Sunak understands the political necessity of being seen to take a lead on green investment and delivering on their climate ambitions, with one Whitehall insider saying the Chancellor “is no environmentalist, but goes along with it because he can read polls.”

A second government source told PoliticsHome last month: “This Spending Review is going to be a tight one but I’d say if there’s money for anything it’s green issues.”

Even if Sunak can carve out some spending in this area that still leaves Johnson in a position where he has to tell the electorate how much decarbonising the economy will cost them personally.

His swift pull back from the creation of a “meat tax” which would have hit consumers earlier this summer led to a prediction from a Tory insider that when presented with the tough choices that have to be made to hit ambitious targets, “what is more likely to happen than not is the government will back off”.

They suggest it will allow ministers to talk about progress, but “the really, really tough, knotty problems will be the ones that end up not getting fixed or pushed back further, and if they push back 10 years, Boris Johnson probably won't be here.”

Goodman, a former Tory MP himself, wrote on this issue that “there are worse things in the world than politicians declaring success (‘we’ve made great progress towards our zero emissions target’) while delivering failure (i.e: backing off some of the tax hikes necessary to actually hit them)”.

Labour leader Keir Starmer identified the same issue, saying this week: “The [government] have quietly been unpicking and dropping critical commitments when it comes to the climate crisis and the future economy.”

But there is likely to be renewed pressure to firm up their climate change policies as the issue has been thrown into sharp focus this summer with devastating flooding in Germany and China, then the UK too.

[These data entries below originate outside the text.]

DFT results

monoclinic Ga₆PAs₅ in #5, (100) face, 17.9 Å slab by r2SCAN meta-GGA -> E_vac − E_CBM 4.0 eV
WMoSSe₃, two-dimensional crystal by HSE06 hybrid DFT (remark: doubtful) -> E_vac − E_CBM 3.8 eV
trigonal BeZn₂SeTe₂ in #156, (112̄0) face, 8.2 Å slab by DFT-LDA -> E_vac − E_CBM 3.8 eV
orthorhombic YTaN₂O in #26, (110) face, 9.0 Å slab by DFT (PBEsol) -> E_vac − E_CBM 2.9 eV
SrZnCl4 in I41/a, (001) surface, 14.3 Å film by DFT (PBEsol) -> E_vac − E_CBM 3.1 eV
monoclinic W₂Mo₃S₅Se₅ in #8, two-dimensional crystal, 1L by r²SCAN+D3(BJ) (remark: doubtful) -> E_vac − E_CBM 4.1 eV
AgGa2AsSe2 in I-4m2, (100) surface, 4.0 Å film by DFT (PBEsol) -> E_vac − E_CBM 4.3 eV
monoclinic KTcO₃ in #11, (001) face, 19.6 Å slab by r2SCAN meta-GGA -> E_vac − E_CBM 2.6 eV
low-temperature orthorhombic sodium cyanide in #59, (001) face, 14.6 Å slab by HSE06 hybrid DFT -> E_vac − E_CBM 2.1 eV
monoclinic La₂YCu₃O₆ in #12, (110) face, 7.2 Å slab by DFT-LDA -> E_vac − E_CBM 2.0 eV
rhombohedral InGa₃N₂As₂ in #160, (112̄0) face, 5.4 Å slab by DFT-LDA -> E_vac − E_CBM 4.7 eV
trigonal LaH₂I in #164, two-dimensional crystal, 1L by MS-PBEl -> E_vac − E_CBM 3.5 eV
Hf₂Zr₃S₇Se₃, two-dimensional crystal by optB86b-vdW -> E_vac − E_CBM 5.3 eV
Rh2O3 in Pbcn, (100) surface, 10.8 Å film by r2SCAN meta-GGA -> E_vac − E_CBM 4.1 eV
rhombohedral lithium antimonate in #167, (112̄0) face, 7.8 Å slab by MGGAC -> E_vac − E_CBM 5.9 eV
monoclinic Sb₆S₃Se₂Te₄ in #8, two-dimensional crystal, 1L by rVV10 (remark: doubtful) -> E_vac − E_CBM 4.7 eV
BaMgS2 in Pnma, (100) surface, 10.7 Å film by r²SCAN+SOC -> E_vac − E_CBM 3.4 eV
KOsF6 in R-3, (11-20) surface, 7.5 Å film by HSE06 hybrid DFT -> E_vac − E_CBM 5.4 eV
rhombohedral ZrSHBr in #160, two-dimensional crystal, 2-layer by HSE06+D3(BJ) (remark: doubtful) -> E_vac − E_CBM 5.9 eV
tetragonal BaLaS₂F in #129, (100) face, 8.3 Å slab by r2SCAN meta-GGA -> E_vac − E_CBM 3.4 eV
monoclinic LaCO in #12, (010) face, 5.9 Å slab by DFT-LDA -> E_vac − E_CBM 1.8 eV
tetragonal Zn₂SnGeAs₄ in #82, (100) face, 11.5 Å slab by r²SCAN+D3(BJ) -> E_vac − E_CBM 4.6 eV
MnBiSe2Br, (001) film, about 13 Å thick by r2SCAN meta-GGA (remark: not the ground state) -> E_vac − E_CBM 3.8 eV
Cd2SnGeAs4 in I-42m, (100) surface, 5.9 Å film by DFT-LDA -> E_vac − E_CBM 4.7 eV
tetragonal SrSiAs₂ in #122, (110) face, 12.6 Å slab by DFT (PBEsol) -> E_vac − E_CBM 3.3 eV
orthorhombic LaCrS₃ in #62, (001) face, 19.4 Å slab by r²SCAN+rVV10 -> E_vac − E_CBM 4.3 eV
orthorhombic Li₉BiSb₂ in #71, (001) face, 6.9 Å slab by WC -> E_vac − E_CBM 3.4 eV
β-rubidium silanide, (110) face, 14.0 Å slab by r2SCAN meta-GGA -> E_vac − E_CBM 1.7 eV
copper indium sulfide, slab cut parallel to the (010) plane, thickness t ≈ 8 Å (ordered-cell indices), O substitution at the outermost S sites by r2SCAN meta-GGA -> E_vac − E_CBM 4.2 eV
Fr2Zn2Te3 in C2/m, (010) surface, 6.7 Å film by r²SCAN+D3(BJ) (remark: doubtful: the cell's symmetry or starting geometry may have kept it from a lower structure) -> E_vac − E_CBM 2.2 eV
orthorhombic ZnGaSnSb₃ in #44, (010) face, 8.9 Å slab by HSE12+SOC (remark: doubtful: this k-mesh is coarse for a metal) -> E_vac − E_CBM 4.3 eV
cubic Cs₂AgRhF₆ in #225, (110) face, 9.3 Å slab by HSE12 -> E_vac − E_CBM 3.3 eV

Despite the creation of Mackinlay’s group there is already a large caucus of MPs - almost 100 - in the Conservative Environment Network, which aims at pushing for better environmental outcomes.

It is chaired by Ben Goldsmith - brother of Zac, an ally of Johnson’s wife Carrie and a key driver of environmental matters in Downing Street, which is pushing for splashy, big picture policies.

There is said to be tension between those in that camp and the more pragmatic wing, who see the problems with telling working class voters to cough up to ditch their diesel vans and install an air source pump to heat their homes. 

There's a similar split in Number 10, and multiple Westminster insiders say that the prioritising or otherwise of COP26 appears to be down to whichever group has the PM’s attention at the time.

The man who is meant to be leading on much of this is Alok Sharma, the former business secretary drafted in to be president of COP26 at the start of this year, but he has been largely anonymous - with recent polling suggesting just 3% of people know he is the person heading up the Glasgow conference, and insiders claiming he is far more well-disposed to the diplomatic element of his role than the publicity side. 

Indeed, the most notable coverage he’s received of late is a story revealing that he’d flown around the world — including to six red list countries — while deploying an exemption meaning he doesn’t need to quarantine in a hotel when he gets back to the UK.

It has meant his spokesperson, the former journalist Allegra Stratton, has been the public face of climate change policy - but her media round last week caused much consternation both inside and outside of Number 10.

Discussing the “One Step Greener” initiative she suggested people should not rinse their plates before putting them in the dishwasher, said people could join the Green Party if they wanted to help the environment, and then told reporters that a diesel car suits her better than an electric one.

On her dishwasher remarks Mackinlay said: “Well, you just think where she's coming from? 

“What was more interesting were her comments to say ‘well, I'm not going to get an electric car because I do long distance and my old diesel is far more convenient’.

“That was that was more illuminating, if she's meant to be the ambassador for all this it seemed a bit of a strange place to start. It was ‘do as I say not as I do’, which I never think is a good start point.”

He added: “The cost is not really thought out at the moment. All we've got so far is the Climate Change Committee, which is the adviser to government and Parliament. 

"It's just one body, which doesn't seem to publish its underlying assumptions, which I'm trying to get to the bottom of, we just got these bland figures at £1.4trillion which - take a deep breath and think about what £1.4trillion means - you've got a choice as a government to either grant fund to encourage me and others to get a battery car or decarbonise our homes, or do you leave it to householders? 

“And at the end of the day that amounts to the same thing it is going to come out of consumers' and taxpayers' pockets, there's no money out of thin air, and my worry is - could this be an HS2 moment; where your initial estimate of £1.4trillion, colossal as it is, becomes infinitely higher when reality comes into play.”